YOUR OBJECTIVE: Nothing is needed except the lines below that run from the one with "monoclinic ZnCdP$_2$S$_6$ &" through the one with "MACE-MPA-0 (machine-learned potential) gives trigonal", repeated exactly.

*** Opening DATA FOR THIS TASK ***

Calculated properties

DFT (PBEsol) predicts that CdSiN2 (R-3m) (on the lattice of CdCN2) (remark: without LO-TO splitting) has a top optical phonon of 1363 cm-1.
DFT (PBEsol) gives Ti4Cr (I4/m) a density of states within about 0.2 eV of the Fermi level of 1.411 states/eV per atom.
Calculated properties

crystal & symmetry & case & functional & result \\
\hline
orthorhombic AlB$_3$N$_2$As$_2$ & Imm2, orthorhombic & - & PBE & mean density of states in a window of roughly ±0.4 eV centred on E$_F$ 0.049 states/eV per atom \\
Ga2PSb & R3m & (11-20) surface, 6.2 Å film & PBE & surface energy γ 0.49 J/m^2 \\
monoclinic ZnCdP$_2$S$_6$ & C2, monoclinic & - & PET-OMat-S+D3(BJ) (machine-learned potential) & cell volume per atom 20.6 Å^3/atom \\
NaCuSe & P4/nmm & (100) surface, 6.0 Å film & SevenNet-l3i5 (machine-learned potential) & surface energy γ 0.28 J/m^2 \\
r2SCAN meta-GGA gives SrLaCo (space group Cmcm) a formation energy from the elements of 0.11 eV atom⁻¹.
PBEsol+D3(BJ) gives monoclinic Cd2ZnMgTeSe3 (space group Cm, No. 8) a direction-averaged hole mass mh (harmonic mean) of 0.237 m_0.
HSE06 hybrid DFT gives KRhSe2 (space group R3m) (-1.5% biaxial strain in the (0001) plane) a lattice parameter along the a axis of 3.762 Å, a lattice parameter c of 21.98 Å, a mass density of 5.545 g/cc, a mean nearest-neighbour distance of 2.685 Å, a shortest Se–neighbor distance in the first coordination shell of 2.500 Å and a longest Se–X distance (X = first-shell neighbor) of 2.503 Å.
PBEsol+D3(BJ)-ATM predicts that K4TeSe (space group P4/mmm) has a lowest ω_opt(Γ) (< 0 if imaginary) of 65.08 cm-1, a mean high-frequency relative permittivity of 3.484, a directionally averaged long-wavelength refractive index of 1.867 and a birefringence Δn (ne − no) of 0.003.
MACE-MPA-0 (machine-learned potential) gives trigonal AlIn2P2Sb (space group P3m1, No. 156) (remark: without LO-TO splitting) a highest optical phonon frequency at Γ of 330 cm-1.
HSE06 hybrid DFT gives ZrNbRu (space group I4mm) a density of states within about 0.2 eV of the Fermi energy of 0.296 states/eV per atom, an average vF of 7.473 10⁵ m/s, a Hill shear modulus of 100.1 GPa, a modulus of elasticity (Hill average) of 256.1 GPa, a c11 of 368.2 GPa and a c12 of 102.3 GPa.
DFT (PBEsol) predicts that ε1-copper germanide ((010) plane strained biaxially by +3%, remaining dimensions unchanged) has a lowest ω_opt(Γ) (< 0 if imaginary) of 88.66 cm-1.
MACE-MPA-0 (machine-learned potential) gives monoclinic lanthanum ditelluride (LaTe2) (space group C2/m, No. 12) (+1.5% strain applied along the [100] axis) an energy relative to the unstrained structure of 0.395 meV per atom and an axial stress under uniaxial loading (tensile positive) of 0.212 GPa.
DFT (PBEsol) gives InB5P4As2 (space group P3m1) a formation energy from the elements of -0.20 eV atom⁻¹.
GW (G₀W₀@HSE06) gives cubic cadmium(II) fluoride (-1.5% strain applied along the [111] axis) a theoretical minimum direct energy gap of 7.187 eV. Experiment gives unstrained CdF2 (Fm-3m) a smallest direct gap of 8.4 eV.
SCAN+rVV10 predicts that V6Mo3TiCr2 (space group Immm) has a density of states within about 0.4 eV of the Fermi energy of 1.120 states/eV per atom.
WC gives orthorhombic ordered Mg0.25Cd0.75Te (space group Pmm2, No. 25) (sheared by +2.4% between the [001] and [010] axes) a theoretical VBM–CBM gap of 1.02 eV.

*** Closing DATA FOR THIS TASK ***

RESULT OF THE EXERCISE:
monoclinic ZnCdP$_2$S$_6$ & C2, monoclinic & - & PET-OMat-S+D3(BJ) (machine-learned potential) & cell volume per atom 20.6 Å^3/atom \\
NaCuSe & P4/nmm & (100) surface, 6.0 Å film & SevenNet-l3i5 (machine-learned potential) & surface energy γ 0.28 J/m^2 \\
r2SCAN meta-GGA gives SrLaCo (space group Cmcm) a formation energy from the elements of 0.11 eV atom⁻¹.
PBEsol+D3(BJ) gives monoclinic Cd2ZnMgTeSe3 (space group Cm, No. 8) a direction-averaged hole mass mh (harmonic mean) of 0.237 m_0.
HSE06 hybrid DFT gives KRhSe2 (space group R3m) (-1.5% biaxial strain in the (0001) plane) a lattice parameter along the a axis of 3.762 Å, a lattice parameter c of 21.98 Å, a mass density of 5.545 g/cc, a mean nearest-neighbour distance of 2.685 Å, a shortest Se–neighbor distance in the first coordination shell of 2.500 Å and a longest Se–X distance (X = first-shell neighbor) of 2.503 Å.
PBEsol+D3(BJ)-ATM predicts that K4TeSe (space group P4/mmm) has a lowest ω_opt(Γ) (< 0 if imaginary) of 65.08 cm-1, a mean high-frequency relative permittivity of 3.484, a directionally averaged long-wavelength refractive index of 1.867 and a birefringence Δn (ne − no) of 0.003.
MACE-MPA-0 (machine-learned potential) gives trigonal AlIn2P2Sb (space group P3m1, No. 156) (remark: without LO-TO splitting) a highest optical phonon frequency at Γ of 330 cm-1.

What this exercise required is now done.